The other animals of the house, Matthew and Tori. Sometimes I’ll affectionately refer to them as Thing 1 and Thing 2. I’ve been seeing snippets of my humor and personality breaking through both of them. The jury’s still out regarding if that should make me proud or scared.
This particular family picture is my favorite. D and I have the smiles that say “We are enjoying ourselves during this family vacation, damn it, if it’s the last thing we do!” At the same time, D has the Vulcan Death Grip on Matt’s shoulder and I am forcibly dragging and holding Tori in the picture. We really do put the “fun” in dysfunctional.
If you haven’t already noticed, I prefer a lighthearted approach to life, which means I’m laughing with you as you laugh at me.
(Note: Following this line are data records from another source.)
Predictions of a model fitted to DFT for materials that may not exist.

## Ti<sub>2</sub>VCo<sub>4</sub>Ir<sub>3</sub>Ru<sub>2</sub> (C2)
ML-DFT (r2SCAN) results
ħω_p: 3.24 eV

## Pd(001) on LaPO4(001) (monazite structure)
ML-r²SCAN+rVV10 with HSE06 band edges results
Schottky barrier to the conduction band: 3.88 eV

ML-r²SCAN gives crystalline WAlC₂ on top of a-Al₂O₃, with 4.5 O/nm² at the interface (remark: a learned potential made the glass; this method failed a lab check) an EWF of 4.10 eV.

ML-r²SCAN predicts that the ScGa₂ (1 3 1) surface (Cmmm) has a work function of 4.09 eV.

ML-r2SCAN+U predicts that a neutral O monovacancy in SrCr(PO₄)₂ (P-1) (oxygen-rich environment) has an E_form of 1.55 eV.

ML-HSE gives glassy Te₀.₇₈Si₀.₁₃Ga₀.₀₉ (remark: a learned potential made the glass) a predicted bandgap energy with band tails omitted of 1.39 eV.

ML-r²SCAN gives KRbBaSrP₂O₈ (Pnma) an ε∞ (r2SCAN) of 2.73.

ML-r²SCAN predicts that a dilute Hf solute in W (Im-3m) has an enthalpy of solution from the pure element of -0.17 eV.

ML-r2SCAN+rVV10 with HSE06 band edges gives a Ta monovacancy in Ag₃TaTe₄ (P-43m) (remark: further charges may be stable) a transition level ε(0/1−) measured from the VBM of 0.71 eV.

ML-HSE06 with spin–orbit coupling gives the interface of GaAs₁₋ₓPₓ (x = 0.875) with In₀.₄₃₇₅Al₀.₅₆₂₅As₀.₃₇₅P₀.₆₂₅, pseudomorphic on GaAs(110) (remark: this method failed a lab check) a VBO (GaAs₀.₁₂₅P₀.₈₇₅ − In₀.₄₃₇₅Al₀.₅₆₂₅As₀.₃₇₅P₀.₆₂₅) of 0.21 eV.

ML-r2SCAN+U predicts that LuCuO3 (C2/m) has a predicted electronic band gap of 0.47 eV.

ML-r²SCAN gives a neutral Ag monovacancy in AgPuF₆ (R-3) (silver-rich environment) an E_form of 1.90 eV.

ML-HSE06 with spin–orbit coupling predicts that In0.5Ga0.5P/Zn0.5625Mg0.4375S on ZnS(001) (remark: this method failed a lab check) has a CBO (Zn₀.₅₆₂₅Mg₀.₄₃₇₅S − In₀.₅Ga₀.₅P) of 0.28 eV.

an ML model of a dielectric-dependent hybrid with spin–orbit coupling predicts that the interface of β-Al₀.₅In₀.₂₅Ga₁.₂₅O₃ with β-(AlₓGa₁₋ₓ)₂O₃ (x = 0.375), pseudomorphic on β-In₂O₃(010) (remark: this method failed a lab check) has a CBO (β-Al₀.₇₅Ga₁.₂₅O₃ − β-Al₀.₅In₀.₂₅Ga₁.₂₅O₃) of 0.36 eV.

ML-r2SCAN+rVV10 predicts that C₁₁H₁₂N₂O₉ (P-1) has a mh* of 10.2 m_0.

ML-r²SCAN predicts that LaFeN₂ (I-42d) has a G of 44.8 GPa.

ML-r²SCAN predicts that the LaTi₄N₆ (1 3 0) surface (Cmcm) has a H adsorption energy (r2SCAN) of -0.54 eV.

ML-r2SCAN+U predicts that GaCl₃ (gallium trichloride) (R-3c) (remark: without LO-TO splitting) has a top zone-centre optical mode of 337 cm⁻¹.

I was influenced at an early age by the writings of Erma Bombek and Dave Berry. In fact, while my girlfriends were trying to figure out a way to become hookers and meet Richard Gere before their parents realized what they were up to, I was hanging out in various department store dressing rooms in hopes that I would learn something about the animal kingdom. I believe I was as successful in my endeavors as they were with theirs.
This blog is meant to be a showcase of all of the loves in my life and how they interact with one another; writing, cooking, crafting, and what I call “the art of beauty” which includes hairstyles, makeup trends and my favorite – nail art design. It is my hope that I pass along a nugget or two of information to help you include these things in your life, while at the same time incorporating a bit of my twisted humor to put a spring in your step and a smile on your face. Unlike other bloggers, I’ll include my failures right alongside of my successes. I revel in my humanity, and I’m not ashamed to show you the things I’ve tried that don’t work. You can ask my best friend Lola*, I’ve made some pretty damn funny mistakes, including my “genius” idea to put her futon up on plastic bed risers to give it height, and the potato candy recipe that led us to make a 42lb log of peanut butter and sugared up potatoes that was intended to go to her boss one year around the holidays (hey, how were we supposed to know the recipe was wrong? We had no idea one potato candy roll shouldn’t take 10 pounds of confectioner’s sugar. Besides, the diabetes is a gift that keeps on giving all year round). Hopefully we’ll laugh together until the tears run down our legs while learning a thing or two in the process. Enjoy!
*Some names have been changed to protect the victims, err, I mean innocent.